Subject: I have found a CD that I think you would enjoy
Wasn't That a Time
Genres: Folk, Pop
It's richly ironic that Pete Seeger threatened to ax the wires when Bob Dylan went electric at the 1965 Newport Folk Festival. Dylan, after all, was doing the same thing Seeger had done 15 years earlier with the Weavers: l... more »
It's richly ironic that Pete Seeger threatened to ax the wires when Bob Dylan went electric at the 1965 Newport Folk Festival. Dylan, after all, was doing the same thing Seeger had done 15 years earlier with the Weavers: lending contemporary pop arrangements to folk music. Back in 1950, going pop didn't mean plugging in electric guitars but adding big-band charts by Frank Sinatra's future arranger Gordon Jenkins. And it worked. The quartet took songs by a black Louisiana convict, a Dust Bowl socialist, and an anonymous Zulu troubador and turned them into pop hits between 1950 and 1952. The Weavers' four-CD box set, Wasn't That a Time, begins with eight of those early 78s for Decca Records and then offers 79 more songs from their later recordings for Vanguard. Weavers' songs like "Wimoweh," "If I Had a Hammer," "Guantanamera," and "Kisses Sweeter Than Wine" have been recorded by everyone from R.E.M. to Aretha Franklin. If only for their historical impact, the songs on this box set are important. --Geoffrey Himes
You can't go wrong with this set!
Rick Forrester | Hoboken, NJ USA | 10/06/2000
(5 out of 5 stars)
"This 4 CD set covers the gamut of the Weavers career, and contains versions of just about all the hit songs that are associated with them. While disk 3 that features Erik Darling in place of Pete Seeger is a bit weaker, if you want a smattering of all phases of their career, this is the definitely the set to get. The booklet that comes with this set contains recent interviews with the (surviving) Weavers, and is also worthwhile.If you already know that you like (or love) the Weavers, than I would say Go for It!"

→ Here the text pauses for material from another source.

Computed values

According to HSE06 (partly with r²SCAN force constants) + T-matrix and Boltzmann transport, C_N in β-trisilicon tetranitride in P6_3/m, No. 176 (N site at Wyckoff 2c (C3 axis), q = 0, 1 unpaired e⁻, 1×10²⁰ defects/cm³, orientational average) (remark: the same calculation in r2SCAN missed its lab check; leaves out scattering by the defect's spin or reorientation; this method makes the pure crystal's conductivity far too high) has a thermal resistivity increment ΔW (300 K) of 0.73 m K/kW.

Another solid collection of the best of the Weavers
Lawrance M. Bernabo | The Zenith City, Duluth, Minnesota | 08/03/2005
(5 out of 5 stars)
"Little did I know when I was growing up listening to the Smothers Brothers do their versions of "Tzena Tzena," "Michael Row the Boat Ashore," and "Marching to Pretoria" that the boys were doing songs they had learned from the Weavers. Now I know that even if you ignored the folk music revival you have probably heard songs the Weavers were doing in the 1950s, albeit by different names. You might not recognize "Wimoweh," but you have heard a version of "The Lion Sleeps Tonight," while "Wreck of the John B." is probably more familiar as "Sloop John B." But it is folk artists such as Peter, Paul & Mary that have kept alive a lot of the songs the Weavers made popular (e.g., "If I Had a Hammer").
The Weavers were Pete Seeger, tenor and banjo; Ronnie Gilbert, alto; Lee Hays, baritone and bass; and Fred Hellerman, baritone and guitar. "Wasn't That a Time: The Best of the Weavers" is one of several solid collections of the songs this seminal folk group made popular. This 22-track collection should not be confused with the larger box set also entitled "Wasn't That a Time." Still, this has the core songs that are on anybody's short list of Weavers songs, which would be the ones mentioned above plus "On the Top of Old Smokey," "Goodnight Irene," "Kisses Sweeter Than Wine," "The Midnight Special," "Rock Island Line," "Lonesome Traveler," and "When the Saints Go Marching In." Really, the only song that I can say is missing that would be on my list is "Follow the Drinking Gourd," but that is not enough to quibble and if that song is high up on your list keep looking because it is out there to be found.
The other part of the equation is that this collection offers some other songs by the Weavers that do not pop up as often, such as "Around The Corner (Beneath The Berry Tree)," "Old Paint (Ride Around Little Dogies)," and "Along the Colorado Trail," all of which serve to remind you how subversive this group was and why they were denounced as Communist sympathizers (I find it interesting that the Weavers were also denounced by the left for being sellouts at the same time they were being viewed with suspicion by the right because of their politics). Unfortunately, if you are hoping to hear what all the fuss was about in terms of the political controversy, forget about it. For that you probably have to check out the solo recordings of Seeger, who would continue to be political thorn in the side of the system for some time to come."